The first stages of a pilot study intended to evaluate the way people drive, walk and bike on parts of south Willamette Street will officially start next week. During the week of May 29 – June 4, construction crews will restripe Willamette Street between 24th and 32th avenues, weather permitting.
Starting Monday, May 30, construction crews will prepare the road for lane restriping and start replacing markings at several crosswalks. A majority of the restriping will be completed Tuesday night, May 31, into Wednesday morning, June 1. In order to limit impacts to traffic, all of the work is scheduled to be completed at night and is expected to be finished by Thursday. Drivers are urged to slow down and exercise caution in the work zone.

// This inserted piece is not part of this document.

"N", "B", "N", "B", "B", "N", "N", "B", "B", "B", "B", "B", "N", "B", "N", "N", "N", "N", "N", "Ni", "Ni", "Ni", "Nb", "Nb", "Nb", "Ni", "Ni", "Ni", "Ni", "Ni", "Ni", "Nb", "Nb", "Nb", "Ni", "Ni", "Ni", "Ni", "Ni", "Ni", "Ni", "Ni", "Ni", "Ni", "Ni", "Ni", "Nb", "Nb", "Nb", "Ni", "Ni", "Ni", "Ni", "Ni", "Ni", "Ni", "Ni", "Ni", "Nb", "Nb", "Nb", "Ni", "Ni", "Ni", "Ni", "Ni", "Ni"], "cartesian_positions_angstrom": [[-7.114, 9.394, -14.061], [-0.347, 4.656, -14.004], [-3.75, 6.99, -13.926], [0.534, 2.248, -14.061], [-2.908, 4.588, -13.837], [-6.304, 6.982, -13.845], [1.806, 4.064, -12.992], [-1.615, 2.737, -12.789], [-8.517, 7.591, -12.772], [-1.592, 6.329, -12.612], [-5.068, 8.779, -12.57], [-5.103, 5.064, -12.589], [-7.434, 9.521, -11.595], [-3.844, 6.772, -11.419], [-0.122, 4.492, -11.425], [0.182, 1.816, -11.288], [-6.543, 7.218, -11.135], [-2.759, 4.255, -11.108], [-2.607, 2.682, -9.664], [-0.007, 2.752, -9.601], [-1.279, 1.919, -9.557], [-5.083, 6.27, -9.52], [-7.614, 6.295, -9.544], [-1.385, 5.508, -9.583], [-7.629, 9.881, -9.536], [-2.625, 6.352, -9.506], [1.275, 1.914, -9.503], [-3.804, 5.43, -9.45], [-6.332, 9.042, -9.511], [-6.368, 5.575, -9.352], [-1.272, 0.923, -8.341], [-8.943, 8.129, -8.338], [-0.005, 3.663, -8.337], [0.009, 0.017, -8.341], [-1.305, 4.514, -8.328], [-2.568, 3.594, -8.324], [-6.386, 4.513, -8.288], [-7.657, 7.242, -8.315], [-6.364, 8.111, -8.29], [-5.095, 7.228, -8.28], [-5.121, 3.616, -8.285], [-3.835, 4.476, -8.276], [0.004, 2.721, -7.048], [-2.554, 2.695, -7.039], [-7.663, 9.943, -7.034], [-1.27, 1.813, -7.038], [1.28, 1.817, -7.034], [-1.286, 5.412, -7.032], [-5.103, 6.319, -6.999], [-2.56, 6.314, -7.002], [-7.664, 6.33, -7.012], [-6.384, 9.04, -7.015], [-3.827, 5.408, -6.997], [-6.388, 5.435, -6.984], [-8.944, 8.134, -5.754], [0.002, 3.611, -5.758], [-0.0, 0.001, -5.755], [-2.552, 3.604, -5.752], [-1.275, 0.902, -5.759], [-1.276, 4.509, -5.754], [-6.388, 8.131, -5.742], [-6.385, 4.515, -5.734], [-5.108, 7.229, -5.733], [-5.107, 3.603, -5.737], [-7.668, 7.233, -5.744], [-3.831, 4.506, -5.735], [1.277, 1.809, -4.474], [-1.277, 1.804, -4.477], [-7.664, 9.938, -4.471], [-0.0, 2.708, -4.473], [-2.555, 2.704, -4.473], [-1.277, 5.414, -4.473], [-5.109, 6.322, -4.463], [-6.388, 9.036, -4.468], [-2.555, 6.319, -4.463], [-6.388, 5.423, -4.462], [-7.666, 6.326, -4.466], [-3.83, 5.416, -4.464], [-6.387, 8.13, -3.194], [-3.832, 4.517, -3.194], [-6.387, 4.517, -3.194], [-1.278, 4.517, -3.194], [-8.942, 8.13, -3.194], [-1.278, 0.903, -3.194], [-7.665, 7.227, -3.194], [-5.11, 3.613, -3.194], [-5.11, 7.227, -3.194], [-2.555, 3.613, -3.194], [-10.22, 7.227, -3.194], [0.0, 3.613, -3.194], [-7.665, 6.323, -1.916], [-2.555, 6.323, -1.916], [-5.11, 6.323, -1.916], [-2.555, 2.71, -1.916], [-7.665, 9.936, -1.916], [0.0, 2.71, -1.916], [-6.387, 9.033, -1.916], [-3.832, 5.42, -1.916], [-6.387, 5.42, -1.916], [-1.278, 5.42, -1.916], [1.278, 1.807, -1.916], [-1.278, 1.807, -1.916], [-6.387, 8.13, -0.639], [-3.832, 4.517, -0.639], [-6.387, 4.517, -0.639], [-1.278, 4.517, -0.639],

The pilot study calls for one travel lane in each direction, a center turn lane, and a bicycle lane in each direction. There will be an additional southbound travel lane in the vicinity of 29th Avenue. As part of the project, the traffic signal at 29th Avenue and the new traffic signal at the Woodfield Station entrance now include permissive left turns with a flashing yellow arrow. The flashing yellow arrow feature is new to the intersections and will allow drivers to make left turns at times when gaps are available in addition to the protected left turns when the green arrow is displayed.
This is the just the latest work on a long-term plan to determine the future of travel along this section of Willamette Street. For the last several months, Brown Construction has worked to widen parts of the street.
“We have an opportunity with the South Willamette Street Pilot Study to experience a new street configuration before making a permanent commitment,” said Chris Henry, Eugene Transportation Planning Engineer and project lead. “This pilot study affords us the opportunity to provide safe and accessible mobility for people along Willamette Street in any way they choose.”
Once the restriping is completed, City engineers will study the impacts of the changes for about a year. In the summer of 2017, they will then share the results with the City Council. Councilors could decide a permanent design for Willamette Street, ahead of a 2018 project to repave the street.